If you are frustrated or distracted by the differences between characters in the comics vs. the corresponding cinematic universe, then IDW’s handling of Star Trek is your antidote. Star Trek: Into Darkness screenwriter Roberto Orci is a plot consultant for the comics and the integration between the film and comics is impressive. The four-issue Countdown to Darkness limited series introduced the John Harrison character who is crucial to the film. It also painted one of the film’s nicest Easter Eggs. When the film referred to using Mudd’s captured transport ship, screen Trek fans thought it was a shout out to Harry Mudd from the Original Series. Comic readers knew it was the new female Mudd’s ship, which we saw captured by the Enterprise recently in Countdown.
Star Trek 21 is entitled “After Darkness” to cue comic reading Trekkers to jump on if they enjoyed the film. The tight integration continues in more than the title. Immediately we learn that the Robert April/Klingons plot from Countdown is directly related to the rogue Admiral Marcus plot of the film. Carole Marcus joins the comic team after debuting in the film and the theme of Spock’s emotional turmoil picks right up too.

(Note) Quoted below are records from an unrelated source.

Computed values

Calculations on the (010) surface of Ca5ZnO6 (C2/m) (10.0 Å film) with LDA yield a calculated direct gap Eg,dir of 2.162 eV.
With N12, we obtain for Fr4OCl2 (I4/mmm) a calculated direct gap Eg,dir of 0.451 eV.
With LDA, we obtain for the (010) surface of Mg2Zn2Se3Te (Cm) (8.3 Å film) a calculated direct gap Eg,dir of 2.068 eV.
With r2SCAN, we obtain for the (100) surface of Rb2AsOF5 (I4mm) (11.8 Å film) a calculated direct gap Eg,dir of 4.107 eV.
With HSE12, we obtain for a nanosheet of YAsS4 (P-1) (2 layers) a calculated direct gap Eg,dir of 3.049 eV.
Calculations on the (010) surface of SrMgH4 (Cmc21) (6.6 Å film) with sX-LDA yield a calculated direct gap Eg,dir of 3.862 eV.
With HSE06, we obtain for LuBiO4 (C2/c) a calculated direct gap Eg,dir of 2.344 eV.
Calculations on Ge5Si (P21/m) with PBEsol yield a calculated direct gap Eg,dir of 0.402 eV.
Calculations on the (010) surface of FeSeS (P21/c) (13.8 Å film) with HISS yield a calculated direct gap Eg,dir of 3.086 eV.
With HSE12, we obtain for a sheet of ZrSe2 (P63mc) (4 layers) a calculated direct gap Eg,dir of 2.068 eV and a hole conductivity effective mass (directional harmonic mean) of 0.201 m₀. When bulk ZrSe2 (P-3m1) is measured, the smallest direct gap is 1.61 eV.
With HSE06, we obtain for InAl3As3Sb (Cm) a calculated direct gap Eg,dir of 1.497 eV.
With HSE06, we obtain for the (110) surface of Fr5Br2I3 (C2/m) (5.1 Å film) a calculated direct gap Eg,dir of 4.172 eV.
Calculations on the (010) surface of LiPoO2Br (P21/m) (8.2 Å film) with HSE06 yield a calculated direct gap Eg,dir of 3.868 eV.
With OFR2, we obtain for Zr2TiS3Se3 (Cm) a calculated direct gap Eg,dir of 0.446 eV.
With LDA, we obtain for the (100) surface of In3Ga2P5 (I-4m2) (4.0 Å film) a calculated direct gap Eg,dir of 1.338 eV.
With HSE06, we obtain for the (11-20) surface of CaSnTeO6 (P312) (5.3 Å film) a calculated direct gap Eg,dir of 3.351 eV.
Calculations on the (11-20) surface of InAu2SbBi2 (R3m) (4.7 Å film) with HSE06 yield a calculated direct gap Eg,dir of 0.324 eV.
Calculations on the (11-20) surface of KCaBiI6 (P312) (11.8 Å film) with PBEsol yield a calculated direct gap Eg,dir of 1.958 eV.
Calculations on the (110) surface of wolframite-type scandium niobate (P2/c) (7.3 Å film) with HSE06 yield a calculated direct gap Eg,dir of 4.612 eV. As measured, ScNbO4 (P2/c) has an optical gap of 4.8 eV (from a fit with excitons, not a Tauc plot, at room temperature, by diffuse reflectance, on a powder).
Calculations on Sn2Si5 (C2/m) with HISS yield a calculated direct gap Eg,dir of 0.986 eV.
With HISS, we obtain for CsMgBr3 (P63/mmc) a calculated direct gap Eg,dir of 5.901 eV.
Calculations on the (001) surface of In2HfCl2Br4 (C2/m) (11.9 Å film) with HISS yield a calculated direct gap Eg,dir of 4.282 eV.
With BEEF-vdW, we obtain for the (11-20) surface of CsLaTe2 (R-3m) (14.1 Å film) a calculated direct gap Eg,dir of 1.616 eV.
With HISS, we obtain for Ag2SnTiS4 (Pmn21) a calculated direct gap Eg,dir of 2.111 eV and a hole conductivity effective mass (directional harmonic mean) of 0.915 m₀.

Spock’s turmoil goes in a new but familiar direction. We’ve been through Pon Farr with him twice on screen, but this take is fresh due to the new context. This time, he has a girlfriend when we learn he also has a betrothed on New Vulcan. It’s one of the best “Say what?” character moments I’ve seen in a long time. The emotional consequences of that and the plot consequences of the mysterious emergence of Section 31 have me very interested to see the next issue.
Artwise, Erfan Fajar has some very nice space and planetscape panels. But the challenge with inheriting licensed characters from the screen is that readers have such exact ideas of what those characters look like. Periodically through the book, some characters resolve into more generic comic book faces, particularly Kirk and Chekov. At other times, the likenesses are captured very well. This fade in and out of seeming like “the real Star Fleet officers we know and love” is distracting in places, but never enough to take a reader totally out of the plot, which Mike Johnsonpaces quickly enough to pull you back in.
I had read Countdown to Darkness on a whim, because I was anxious for the film and took a quick fix while I waited. I jumped onto the on-going title here more purposely, hoping they would carry some of the film momentum and vibe forward on a monthly basis. Mission accomplished in this issue. I’m hoping they can make it a successful multi-year mission going forward.